**Work order**
Please repeat all of the listing exactly.

╭─ Records to use

Computed values

silver gallium oxide (AgGaO2) (I-42d)
functional: GGA-PBEsol
electronic density of states near the Fermi level (within about 0.2 eV): 0.269 states/eV per atom

CaAuP (Amm2)
functional: HSE
mean atomic volume: 21 Å³/atom
measured: CaAuP (P63/mmc): volume 20.47 Å³/atom (diffraction)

╰─

**Output**
Computed values

silver gallium oxide (AgGaO2) (I-42d)
functional: GGA-PBEsol
electronic density of states near the Fermi level (within about 0.2 eV): 0.269 states/eV per atom

CaAuP (Amm2)
functional: HSE
mean atomic volume: 21 Å³/atom
measured: CaAuP (P63/mmc): volume 20.47 Å³/atom (diffraction)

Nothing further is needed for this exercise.